It took a minute for Fontaines D.C. to hit its stride on Saturday.
The Dublin-based rockers, performing to an overflowing crowd at the Beachland Ballroom in Cleveland, was a welcome surprise when it opened for punk rockers Idles in the same room in 2019. With three strong albums and increased popularity in Europe under its belt (it just scored its first No. 1 album in the U.K.), the quintet seemed poised to exceed that previous high.
Instead, the group seemed unsure of itself as it began its 70-minute set.
With the band’s shows once consisting of a relentless stream of noisy post-punk, the band had since branched out.
While its debut,
Dogrel, had one noisy tune after another, subsequent albums
A Hero’s Death and last month’s
Skinty Fia saw Fontaines D.C. trying new musical styles. The band now uses acoustic instruments. Lead singer Grian Chatten now actually sings some his songs instead of breathlessly barking them at a crowd.

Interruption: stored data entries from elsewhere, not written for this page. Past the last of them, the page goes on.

In 7.429 5.484 0.017
O 4.91 11.78 0.124
O 12.856 2.232 0.241
O 3.46 4.894 0.157
Ga 5.496 0.909 0.357
Ga 11.951 3.866 0.378
O 10.613 9.819 0.545
Ga 4.5 6.296 0.796
O 0.614 4.916 0.873
O 7.856 10.774 0.931
Ga 3.08 12.247 0.93
O 10.781 6.814 1.01
Ga 8.581 12.652 0.98
O 5.244 2.784 1.067
O 7.838 7.318 1.124
O 3.439 7.741 1.07
Ga 9.356 2.944 1.238
Ga 11.583 11.812 1.2
O 1.019 7.955 1.323
O 5.571 9.369 1.324
O 7.899 4.041 1.386
In 12.075 8.563 1.457
O 2.265 2.621 1.646
Ga 6.133 11.188 1.561
O 4.239 0.53 1.701
O 2.611 10.554 1.706
O 6.841 0.013 1.839
Ga 0.573 1.518 1.847
O 5.846 5.618 1.846
O 8.919 1.355 1.943
O 10.743 4.07 1.921
O 12.648 10.556 2.022
O 1.609 12.905 1.954
O 9.952 11.805 2.218
O 12.012 0.423 2.267
Ga 6.189 3.839 2.302
Ga 1.508 4.169 2.27
Ga 4.064 9.546 2.321
In 9.335 9.796 2.293
Ga 3.795 2.154 2.466
Ga 10.338 5.827 2.474
Ga 2.038 7.347 2.741
Ga 1.154 11.303 2.744
Ga 7.36 7.208 2.903
O 2.54 5.533 2.97
O 0.289 3.012 3.084
O 4.972 11.126 3.053
O 10.917 8.53 3.211
Ga 7.538 1.023 3.311
O 7.794 9.031 3.37
O 4.517 3.61 3.468
O 8.827 6.142 3.555
O 3.374 8.428 3.556
O 6.909 2.76 3.693
O 11.653 5.78 3.752
In 10.791 0.08 3.876
O 3.509 1.158 4.099
O 0.803 7.534 4.11
O 6.046 7.154 4.193
Ga 4.612 12.562 4.173
In 11.802 3.691 4.324
Ga 3.669 4.984 4.42
O 8.896 0.638 4.461
Ga 11.819 7.506 4.525
O 0.814 11.383 4.543
O 6.286 0.237 4.699
O 9.858 3.836 5.007
Ga 7.211 9.411 5.073
Ga 4.151 8.167 5.221
O 10.93 11.396 5.221
O 11.402 1.593 5.269
Ga 6.077 3.078 5.324
Ga 9.464 5.585 5.287
O 2.535 3.893 5.51
O 3.483 6.45 5.549
Ga 3.162 2.162 5.606
O 5.447 4.839 5.576
O 5.438 9.449 5.592
Ga 12.48 10.502 5.627
O 3.713 11.78 5.551
O 7.986 10.925 5.711
Ga 6.666 6.55 5.793
Ga 1.376 7.835 5.859
O 12.517 8.695 5.904
In 9.282 1.968 6.006
O 10.671 6.804 5.966
O 7.904 7.996 6.036
O 12.761 3.764 6.206
In 1.854 12.224 6.222
Ga 7.136 12.508 6.214
O 2.775 8.913 6.319
O 4.827 2.213 6.423
O 8.014 5.476 6.465
O 7.427 2.746 6.595
Ga 9.673 11.434 6.633
O 2.079 1.232 6.716
O 0.671 6.403 6.796
Ga 12.039 2.246 6.931
Ga 1.333 4.645 6.909
O 8.712 0.058 7.032
Ga 4.466 5.538 7.128
In 4.464 10.587 7.068
O 0.512 10.952 7.133
O 5.533 7.053 7.2
O 9.887 9.648 7.377
Ga 8.716 8.294 7.622
O 5.893 12.153 7.579
O 10.375 2.532 7.685
Ga 7.503 4.212 7.707
In 11.776 7.03 7.713
O 12.877 1.012 7.972
O 2.93 5.158 7.985
O 11.027 11.711 8.021
O 5.708 4.317 8.209
O 2.753 11.461 8.187
Ga 5.037 2.582 8.251
Ga 1.611 1.753 8.504
O 1.011 3.583 8.531
O 9.644 7.09 8.673
O 7.404 9.047 8.726
Ga 1.23 10.176 8.683
Ga 5.816 8.013 8.803
O 12.355 8.86 8.843
O 4.661 9.516 8.792
Ga 10.951 10.076 8.836
H 3.226 11.884 8.924
O 3.378 2.458 8.977
Ga 12.158 12.702 9.043
O 8.683 4.308 9.12
Ga 6.109 12.704 9.327
O 6.121 1.61 9.402
Ga 9.941 2.858 9.43
O 12.512 6.123 9.44
Ga 2.703 4.153 9.535
O 6.817 6.507 9.702
O 4.306 7.232 9.735
Ga 3.199 8.761 9.745
Ga 8.609 6.072 9.811
O 0.234 11.34 9.869
O 7.698 11.94 9.997
O 1.622 0.803 10.051
O 10.904 0.377 10.209
O 11.577 3.01 10.176
Ga 12.694 4.428 10.171
O 8.698 1.799 10.303
Ga 7.804 10.036 10.26
O 9.912 10.399 10.326
O 4.494 12.269 10.255
O 4.177 4.477 10.649
Ga 5.283 5.92 10.595
In 0.144 7.858 10.587
Ga 9.127 12.936 10.683
O 1.451 4.309 10.93
Ga 3.136 0.571 10.964
Ga 7.041 2.275 10.99
O 6.173 9.883 11.219
O 11.242 7.915 11.494
O 8.421 8.748 11.53
O 3.385 9.454 11.532
Ga 4.64 10.827 11.504
O 9.009 5.824 11.598
O 6.428 3.883 11.709
O 1.727 7.043 11.701
Ga 0.73 11.362 11.69
Ga 10.119 9.333 11.824
O 11.94 5.076 11.897
In 11.454 1.24 12.009
O 4.155 1.697 11.985
O 0.696 9.535 12.017
O 2.385 12.192 12.137
O 6.918 0.935 12.208
Ga 10.671 6.327 12.207
Ga 4.549 3.511 12.284
O 5.719 6.647 12.303
Ga 1.74 5.329 12.423
O 9.627 12.819 12.457
O 12.37 12.293 12.569
O 10.325 2.871 12.669
Ga 2.151 8.544 12.806
In 6.814 8.665 12.825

The problem, as Saturday’s show began, was that Chatten and the four others didn’t quite seem to know how to physically perform their more varied material. While the music sounded great, the performances nevertheless lacked the extra spark to put the songs over the top.
My initial thought was that Fontaines D.C. was struggling to adapt to a more varied set. I was wrong. The band soon found its footing, even if it never matched the heights of the last show here.

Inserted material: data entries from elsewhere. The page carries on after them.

Relaxed structures from a DFT study of the aqueous equilibrium C6H5NO2 ⇌ C6H4NO2⁻ + H⁺; ligand, in any protonation state: picolinate

They can include metastable forms and fragments. Learned potentials proposed many of the starting structures.

A dissolved species (6 C, 5 H, 1 N and 2 O atoms, singlet), relaxed in B3LYP-D4 in a continuum of water:
14
pbc="F F F"
N 0.975 -0.4 -0.372
C 1.29 -0.517 0.928
C 0.361 -0.132 1.886
C -0.875 0.367 1.464
C -1.16 0.473 0.099
C -0.203 0.076 -0.826
C -0.363 0.129 -2.348
O 0.627 -0.279 -3.003
O -1.451 0.569 -2.78
H 2.277 -0.916 1.161
H 0.609 -0.224 2.944
H -1.62 0.675 2.201
H -2.115 0.858 -0.257
H 1.649 -0.68 -1.096

A dissolved species with 12 outer waters (6 C, 29 H, 1 N and 14 O atoms, singlet), relaxed in B3LYP-D4 in a continuum of water:
50
pbc="F F F"
N 0.382 1.186 2.763
C 1.063 1.17 3.92
C 0.433 1.529 5.105
C -0.916 1.888 5.063
C -1.599 1.876 3.843
C -0.922 1.522 2.682
C -1.592 1.494 1.314
O -0.831 1.541 0.312
O -2.839 1.424 1.31
H 2.108 0.865 3.86
H 0.995 1.521 6.039
H -1.438 2.173 5.978
H -2.654 2.142 3.78
H 0.924 0.886 1.908
O -0.793 0.007 -1.94
H -0.926 0.606 -1.167
H -0.023 0.4 -2.426
O 1.504 2.568 -0.634
H 1.719 3.482 -0.398
H 0.634 2.367 -0.214
O 1.442 1.161 -3.04
H 1.555 1.748 -2.26
H 2.159 0.491 -2.961
O 0.607 -1.689 -0.271
H -0.003 -1.87 0.487
H 0.071 -1.171 -0.919
O -3.521 -2.433 0.547
H -3.391 -3.042 -0.195
H -3.829 -1.582 0.133
O -1.145 -1.968 1.807
H -2.018 -2.16 1.376
H -0.988 -2.713 2.405
O 2.16 0.281 0.868
H 2.154 1.046 0.257
H 1.655 -0.43 0.402
O 2.609 -2.981 -1.532
H 2.251 -3.662 -2.122
H 1.825 -2.62 -1.045
O 3.431 -0.782 -2.898
H 3.159 -1.599 -2.402
H 4.254 -0.486 -2.48
O 3.586 -1.17 -5.643
H 4.261 -1.845 -5.806
H 3.572 -1.062 -4.663
O -4.323 -0.05 -0.474
H -3.986 0.021 -1.397
H -3.764 0.56 0.062
O -3.264 0.082 -3.054
H -3.428 -0.744 -3.534
H -2.322 0.022 -2.747

A dissolved species with 12 outer waters (6 C, 29 H, 1 N and 14 O atoms, singlet), relaxed in B3LYP-D4 in a continuum of water:
50
pbc="F F F"
N 0.265 -0.107 3.145
C 0.671 0.081 4.411
C -0.264 0.206 5.431
C -1.619 0.122 5.109
C -2.007 -0.086 3.781
C -1.035 -0.197 2.793
C -1.376 -0.413 1.325
O -0.433 -0.261 0.499
O -2.558 -0.717 1.066
H 1.749 0.124 4.569
H 0.074 0.364 6.456
H -2.377 0.217 5.889
H -3.056 -0.161 3.5
H 1.028 -0.205 2.43
O -0.811 -0.033 -2.212
H -1.07 -0.928 -2.549
H -0.764 -0.131 -1.231
O 0.869 4.269 -0.386
H 1.071 3.34 -0.115
H 0.024 4.479 0.04
O 1.568 -2.143 -0.228
H 0.829 -1.523 -0.058
H 2.138 -1.7 -0.904
O -3.565 -2.194 -1.011
H -3.902 -2.988 -0.568
H -3.162 -1.651 -0.29
O 1.613 1.123 -2.667
H 0.744 0.653 -2.601
H 1.375 2.045 -2.928
O 2.649 -0.331 1.722
H 2.475 -1.111 1.157
H 2.505 0.426 1.111
O 1.554 1.639 0.074
H 1.69 1.446 -0.885
H 0.773 1.089 0.305
O 0.356 -4.094 -1.743
H 1.02 -4.406 -2.376
H 0.828 -3.425 -1.186
O -1.619 -2.54 -2.932
H -2.337 -2.519 -2.256
H -0.926 -3.126 -2.547
O -1.855 2.272 -3.236
H -2.564 2.599 -2.663
H -1.567 1.415 -2.83
O 3.267 -0.971 -2.055
H 4.057 -0.676 -1.578
H 2.81 -0.142 -2.328
O 0.563 3.657 -3.11
H 0.64 3.956 -2.175
H -0.338 3.258 -3.165

A dissolved species with 12 outer waters (6 C, 29 H, 1 N and 14 O atoms, singlet), relaxed in B3LYP-D4 in a continuum of water:
50
pbc="F F F"
N -0.442 -0.573 2.678
C -0.306 -1.294 3.801
C -1.4 -1.507 4.632
C -2.629 -0.948 4.276
C -2.734 -0.191 3.104
C -1.613 -0.016 2.301
C -1.636 0.765 0.996
O -0.616 0.639 0.265
O -2.658 1.444 0.759
H 0.692 -1.683 4.006
H -1.282 -2.099 5.539
H -3.506 -1.097 4.909
H -3.678 0.26 2.8
H 0.436 -0.435 2.1
O -2.33 1.102 -3.627
H -1.86 0.391 -3.12
H -1.658 1.472 -4.219
O 1.47 -1.239 -2.929
H 1.74 -1.622 -2.062
H 1.853 -0.329 -2.95
O 2.906 2.012 0.717
H 2.899 2.636 1.458
H 2.185 2.32 0.114
O 1.857 -2.329 -0.404
H 0.926 -2.636 -0.296
H 2.425 -3.129 -0.319
O -0.794 4.622 -1.536
H -1.6 4.04 -1.585
H -0.701 5.003 -2.422
O -0.86 -2.92 -0.275
H -1.231 -2.6 0.562
H -1.071 -2.211 -0.927
O -2.884 2.901 -1.571
H -2.774 2.36 -0.75
H -2.704 2.276 -2.312
O -1.076 -0.765 -2.064
H -0.174 -0.924 -2.448
H -0.909 -0.182 -1.289
O 2.334 1.379 -3.028
H 3.258 1.512 -2.768
H 1.801 1.814 -2.314
O 0.866 2.496 -1.031
H 0.225 1.863 -0.625
H 0.346 3.313 -1.229
O 2.056 -0.485 1.624
H 2.066 -1.114 0.862
H 2.358 0.385 1.271
O 3.558 -4.508 -0.183
H 3.577 -5.037 -0.996
H 3.292 -5.136 0.507

A dissolved species (6 C, 4 H, 1 N and 2 O atoms, charge -1, singlet), relaxed in B3LYP-D4 in a continuum of water:
13
pbc="F F F"
N 0.344 -0.084 -1.312
C -0.785 0.624 -1.414
C -1.56 0.995 -0.31
C -1.129 0.604 0.958
C 0.05 -0.135 1.069
C 0.763 -0.462 -0.094
C 2.062 -1.275 0
O 2.442 -1.606 1.157
O 2.662 -1.557 -1.07
H -1.093 0.914 -2.424
H -2.475 1.573 -0.45
H -1.702 0.869 1.85
H 0.42 -0.459 2.041

A dissolved species with 12 outer waters (6 C, 28 H, 1 N and 14 O atoms, charge -1, singlet), relaxed in B3LYP-D4 in a continuum of water:
49
pbc="F F F"
N -1.093 2.251 0.412
C -1.471 3.522 0.58
C -2.267 3.942 1.65
C -2.688 2.988 2.576
C -2.298 1.659 2.399
C -1.495 1.327 1.302
C -1.037 -0.106 1.087
O -1.479 -0.982 1.884
O -0.235 -0.332 0.142
H -1.122 4.237 -0.171
H -2.546 4.993 1.745
H -3.311 3.272 3.427
H -2.607 0.882 3.098
O 0.302 2.126 -1.958
H -0.179 2.054 -1.082
H -0.215 1.577 -2.595
O 0.255 4.762 -2.717
H 0.242 3.809 -2.452
H -0.666 4.969 -2.931
O -1.265 -3.686 1.367
H -1.342 -2.706 1.464
H -1.156 -3.851 0.402
O 3.532 0.398 0.741
H 3.039 -0.448 0.812
H 3.316 0.706 -0.166
O 1.181 -3.636 2.643
H 0.939 -2.925 3.277
H 0.325 -3.805 2.177
O 0.18 -1.432 4.08
H -0.361 -1.633 4.857
H -0.466 -1.243 3.362
O -1.083 0.478 -3.703
H -0.677 0.454 -4.582
H -0.807 -0.367 -3.267
O 2.47 -1.728 -2.144
H 2.419 -1.957 -1.19
H 2.632 -0.757 -2.139
O -0.283 -1.688 -2.229
H -0.381 -1.232 -1.36
H 0.7 -1.739 -2.333
O 1.962 -1.918 0.603
H 1.11 -1.435 0.483
H 1.785 -2.572 1.319
O -0.952 -4.205 -1.359
H -0.699 -3.323 -1.732
H -0.167 -4.76 -1.482
O 2.765 1.033 -1.897
H 3.329 1.562 -2.48
H 1.866 1.462 -1.922

A dissolved species with 12 outer waters (6 C, 28 H, 1 N and 14 O atoms, charge -1, singlet), relaxed in B3LYP-D4 in a continuum of water:
49
pbc="F F F"
N -2.256 1.986 0.019
C -3.216 2.883 0.256
C -3.413 3.471 1.51
C -2.575 3.093 2.559
C -1.58 2.143 2.317
C -1.45 1.616 1.028
C -0.37 0.601 0.71
O 0.167 -0.018 1.676
O -0.058 0.439 -0.498
H -3.859 3.146 -0.59
H -4.207 4.206 1.652
H -2.693 3.529 3.553
H -0.905 1.818 3.109
O -2.088 -1.885 -2.548
H -2.709 -2.342 -1.962
H -1.2 -2.03 -2.14
O -0.079 -3.638 3.628
H 0.353 -3.377 2.776
H 0.653 -3.788 4.246
O 1.095 2.321 -2.095
H 0.598 2.22 -2.939
H 0.597 1.74 -1.476
O 0.895 -2.686 1.261
H 0.663 -1.737 1.4
H 1.874 -2.675 1.13
O -2.518 0.894 -2.554
H -2.379 -0.079 -2.506
H -2.34 1.235 -1.637
O -1.157 -1.02 3.927
H -0.731 -0.586 3.156
H -0.813 -1.939 3.9
O 0.445 -2.001 -1.444
H 0.514 -2.501 -0.602
H 0.336 -1.067 -1.115
O 3.402 0.916 -1.39
H 3.313 -0.006 -1.72
H 2.625 1.401 -1.752
O -0.641 1.913 -4.241
H -0.369 1.191 -4.827
H -1.339 1.517 -3.652
O 3.108 -1.81 -1.997
H 3.375 -2.243 -2.821
H 2.128 -1.941 -1.921
O 3.607 -2.338 0.743
H 3.564 -2.287 -0.236
H 3.499 -1.395 1.019
O 3 0.315 1.297
H 3.094 0.606 0.358
H 2.037 0.197 1.433

A dissolved species with 12 outer waters (6 C, 28 H, 1 N and 14 O atoms, charge -1, singlet), relaxed in B3LYP-D4 in a continuum of water:
49
pbc="F F F"
N -2.031 1.997 0.514
C -3.063 2.795 0.804
C -3.786 2.698 1.997
C -3.399 1.736 2.93
C -2.308 0.915 2.639
C -1.654 1.072 1.413
C -0.479 0.186 1.042
O 0.197 -0.318 1.979
O -0.247 0.003 -0.184
H -3.325 3.546 0.052
H -4.629 3.366 2.182
H -3.937 1.627 3.875
H -1.97 0.156 3.344
O -2.119 -0.405 -2.121
H -1.528 -0.184 -1.361
H -1.829 0.218 -2.819
O 4.017 -1.15 0.098
H 4.524 -0.584 0.699
H 3.429 -0.532 -0.41
O 2.097 -3.203 3.927
H 2.061 -2.967 2.965
H 1.712 -4.091 3.981
O -0.398 -2.473 -2.94
H -1.078 -1.83 -2.632
H -0.035 -2.881 -2.119
O 1.859 -2.348 1.336
H 2.68 -1.955 0.952
H 1.266 -1.571 1.525
O 2.209 0.328 -1.273
H 2.254 1.315 -1.247
H 1.351 0.122 -0.823
O -0.767 1.313 -3.891
H 0.022 0.709 -3.947
H -0.948 1.613 -4.794
O 1.293 -0.446 -3.779
H 0.754 -1.233 -3.52
H 1.706 -0.156 -2.931
O 0.249 -1.165 4.637
H 0.13 -0.776 3.745
H 0.882 -1.9 4.482
O 2.02 3.067 -1.129
H 2.443 3.567 -1.844
H 1.045 3.095 -1.334
O -0.632 3.014 -1.674
H -1.107 2.55 -0.932
H -0.71 2.427 -2.457
O 0.673 -3.734 -0.708
H 0.019 -4.309 -0.283
H 1.086 -3.224 0.036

New standouts such as “Nabakov” fit in perfectly with “Chequeless Reckless” and “Too Real,” both from
Dogrel. Chatten’s nervous-yet-confrontational style — he paced around the stage when he wasn’t clutching his microphone or trying to rile up the crowd — carried the show. The four others seemed content to let him do the heavy performative lifting.
The music became muscular and (way) louder, elevating “Televised Mind,” “A Hero’s Death” and “Boys in the Better Land” far beyond their recorded versions.
Closing a three-song encore was “Jackie Down the Line,” a semi-acoustic tune off its new album, Chatten waved his arms, encouraging the audience to join in. He mostly succeeded, providing a fitting finale for a show that only got better as it chugged along.
Maybe the band just needed a minute to get warmed up.
Opening band Just Mustard prepared concertgoers for the headliner by gradually deafening them. Fronted by singer Katie Ball only in theory, bassist Rob Clarke was most prominent in the mix as the quintet veered from one shoegaze song to the next.
Despite the music that the crowd could feel in its bones, the songs ran together during a 30-minute set. The band, also from Ireland, mostly stood still and emotionless. Ear-bleeding noise can be memorable, but only if a band has the tunes to match.